Exercise instructions> Beginning with the line that contains "28. Y2Sc intermetallic", copy each remaining line of the data below exactly.

Input data>

DFT results

1. Al2In2N2PAs (Pmm2, No. 25): HSE06 N(E) within ~0.4 eV of EF 0.084 states/eV per atom, highest phonon frequency at q = 0 for the cell used in the calculation 570.9 cm^-1, ΔH_mix relative to In4N2PAs (Pmm2) and Al4N2PAs (Pmm2) 17.70 meV atom⁻¹
2. Ca3MgCu2 (P4/mmm): AM05 N(E) within ~0.4 eV of EF 0.734 states/eV per atom
3. Ta5Nb3AlGaGe2 (P1, No. 1): PBEsol N(E) within ~0.4 eV of EF 0.639 states/eV per atom, polycrystalline shear modulus in the Voigt-Reuss-Hill approximation 115.2 GPa, VRH Young's modulus 289.7 GPa, highest phonon frequency at q = 0 for the cell used in the calculation 414.8 cm^-1, ΔH_mix relative to Ta8AlGaGe2 (P422) and Nb8AlGaGe2 (P422) -1.617 meV atom⁻¹, isotropic Poisson ratio (VRH) 0.257
4. La2NdYPd4 intermetallic (Cm, No. 8): HSE06 N(E) within ~0.4 eV of EF 0.559 states/eV per atom, spin polarization near the Fermi level 3.09 %, highest spin moment of any atom 2.902 μ_B
5. Ba2MgInAu4Zn4 (C2/m): r2SCAN N(E) within ~0.4 eV of EF 0.419 states/eV per atom, highest phonon frequency at q = 0 for the cell used in the calculation 215.8 cm^-1, ΔH_mix relative to BaMgAu2Zn2 (P-3m1) and BaInAu2Zn2 (P-3m1) -0.686 meV atom⁻¹
6. Zr3V3C2N4 (P3m1): N12 N(E) within ~0.4 eV of EF 0.538 states/eV per atom
7. Ni2PtAg3Bi6 intermetallic (R-3, No. 148), +1% (0001) biaxial strain: OFR2 N(E) within ~0.4 eV of EF 0.415 states/eV per atom
8. CaZn intermetallic (Pm-3m, No. 221): LDA N(E) within ~0.4 eV of EF 0.672 states/eV per atom
9. La6CuAuGa4 (I4/mmm): PBEsol N(E) within ~0.4 eV of EF 0.836 states/eV per atom, polycrystalline shear modulus in the Voigt-Reuss-Hill approximation 16.82 GPa, VRH Young's modulus 46.13 GPa, highest phonon frequency at q = 0 for the cell used in the calculation 158.9 cm^-1, ΔH_mix relative to La3AuGa2 (P4/mmm) and La3CuGa2 (P4/mmm) 4.924 meV atom⁻¹, isotropic Poisson ratio (VRH) 0.371
10. V2Pt3Pd intermetallic (Pmm2, No. 25): HSE06 N(E) within ~0.4 eV of EF 0.519 states/eV per atom
11. TaNb2Mo2Rh intermetallic (I4mm, No. 107), at a pressure of 12 GPa: LDA N(E) within ~0.4 eV of EF 0.674 states/eV per atom
12. Rh2PdAuNi4Ge4 (I4mm, No. 107), -0.8% (001) biaxial strain: r2SCAN+SOC N(E) within ~0.4 eV of EF 0.290 states/eV per atom, elastic strain energy 1.430 meV atom⁻¹, average of the two in-plane principal stresses (tension taken as positive) -2.134 GPa
13. Co2B (I4/mcm): HSEsol N(E) within ~0.4 eV of EF 0.217 states/eV per atom, spin polarization near the Fermi level -27.79 %, highest spin moment of any atom 1.627 μ_B; vs experiment: ordered moment = 0.76 μB (tetragonal I4/mcm, for Co, magnetization)
14. AlNb2W3 intermetallic (P2/m, No. 10): LDA N(E) within ~0.4 eV of EF 0.715 states/eV per atom
15. BaSrAg4Ge2Si2 (Amm2, No. 38): LDA N(E) within ~0.4 eV of EF 0.353 states/eV per atom
16. YZnIn2 intermetallic (C2/m, No. 12): r2SCAN+D3(BJ)-ATM N(E) within ~0.4 eV of EF 0.320 states/eV per atom
17. LaYCu2In6 intermetallic (Amm2, No. 38): r2SCAN+SOC N(E) within ~0.4 eV of EF 0.284 states/eV per atom
18. AgAuCuSbSe4 (I-4, No. 82): PBEsol N(E) within ~0.4 eV of EF 0.464 states/eV per atom, polycrystalline shear modulus in the Voigt-Reuss-Hill approximation 12.16 GPa, VRH Young's modulus 34.27 GPa, highest phonon frequency at q = 0 for the cell used in the calculation 195.9 cm^-1, ΔH_mix relative to Ag2CuSbSe4 (I-42m) and Au2CuSbSe4 (I-42m) 1.551 meV atom⁻¹, isotropic Poisson ratio (VRH) 0.409
19. Ir2In2B (iridium indium boride) (C2/m, No. 12): HSE06 N(E) within ~0.4 eV of EF 0.272 states/eV per atom
20. Ag2Sb2O7 (C2/m, No. 12): r2SCAN N(E) within ~0.4 eV of EF 0.301 states/eV per atom
21. Y2Pd2CdHgGe4 (C222, No. 21): PBEsol N(E) within ~0.4 eV of EF 0.266 states/eV per atom, highest phonon frequency at q = 0 for the cell used in the calculation 284.1 cm^-1
22. Ti2NbW3N6 (titanium niobium tungsten nitride) (R3, No. 146): r2SCAN N(E) within ~0.4 eV of EF 0.326 states/eV per atom
23. Sc2Nb2SnGe (scandium niobium tin germanide) (Imma, No. 74): rev-vdW-DF2 N(E) within ~0.4 eV of EF 0.796 states/eV per atom
24. Hf3ZrRu4Sb4 (hafnium zirconium ruthenium antimonide) (P-43m, No. 215): r2SCAN N(E) within ~0.4 eV of EF 1.011 states/eV per atom, highest phonon frequency at q = 0 for the cell used in the calculation 203.9 cm^-1, ΔH_mix relative to HfRuSb (F-43m) and ZrRuSb (F-43m) -0.245 meV atom⁻¹
25. SrEuIr4Ge4 (Cmmm): HSE06 N(E) within ~0.4 eV of EF 0.231 states/eV per atom, spin polarization near the Fermi level 7.83 %, highest spin moment of any atom 6.942 μ_B
26. BaAu2ZnIn (F222): vdW-DF3-opt1 N(E) within ~0.4 eV of EF 0.523 states/eV per atom
27. SnPbGe3Si3 (Pm, No. 6): HSE12s+SOC N(E) within ~0.4 eV of EF 0.035 states/eV per atom, ΔH_mix relative to Sn2Ge3Si3 (Pm) and Pb2Ge3Si3 (Pm) -0.893 meV atom⁻¹
28. Y2Sc intermetallic (Cmcm, No. 63), lattice parameters set to La2Sc values: r2SCAN+SOC N(E) within ~0.4 eV of EF 1.796 states/eV per atom
29. HfTiW4 intermetallic (F-43m, No. 216): HSE12s N(E) within ~0.4 eV of EF 0.326 states/eV per atom, highest phonon frequency at q = 0 for the cell used in the calculation 280.8 cm^-1
30. Sc6AlGaSi4 (C2/m), +1.6% biaxial strain in the (001) plane: r2SCAN+SOC N(E) within ~0.4 eV of EF 0.521 states/eV per atom, elastic strain energy 7.241 meV atom⁻¹, average of the two in-plane principal stresses (tension taken as positive) 3.715 GPa
31. Hf3TaPd2Si4 (hafnium tantalum palladium silicide) (Cm, No. 8): r2SCAN N(E) within ~0.4 eV of EF 0.441 states/eV per atom, highest phonon frequency at q = 0 for the cell used in the calculation 486.2 cm^-1, ΔH_mix relative to Hf2PdSi2 (Immm) and Ta2PdSi2 (Immm) -3.344 meV atom⁻¹
32. Ge3In2S6 (R3m): LDA N(E) within ~0.4 eV of EF 0.167 states/eV per atom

Solved problem>
28. Y2Sc intermetallic (Cmcm, No. 63), lattice parameters set to La2Sc values: r2SCAN+SOC N(E) within ~0.4 eV of EF 1.796 states/eV per atom
29. HfTiW4 intermetallic (F-43m, No. 216): HSE12s N(E) within ~0.4 eV of EF 0.326 states/eV per atom, highest phonon frequency at q = 0 for the cell used in the calculation 280.8 cm^-1
30. Sc6AlGaSi4 (C2/m), +1.6% biaxial strain in the (001) plane: r2SCAN+SOC N(E) within ~0.4 eV of EF 0.521 states/eV per atom, elastic strain energy 7.241 meV atom⁻¹, average of the two in-plane principal stresses (tension taken as positive) 3.715 GPa
31. Hf3TaPd2Si4 (hafnium tantalum palladium silicide) (Cm, No. 8): r2SCAN N(E) within ~0.4 eV of EF 0.441 states/eV per atom, highest phonon frequency at q = 0 for the cell used in the calculation 486.2 cm^-1, ΔH_mix relative to Hf2PdSi2 (Immm) and Ta2PdSi2 (Immm) -3.344 meV atom⁻¹
32. Ge3In2S6 (R3m): LDA N(E) within ~0.4 eV of EF 0.167 states/eV per atom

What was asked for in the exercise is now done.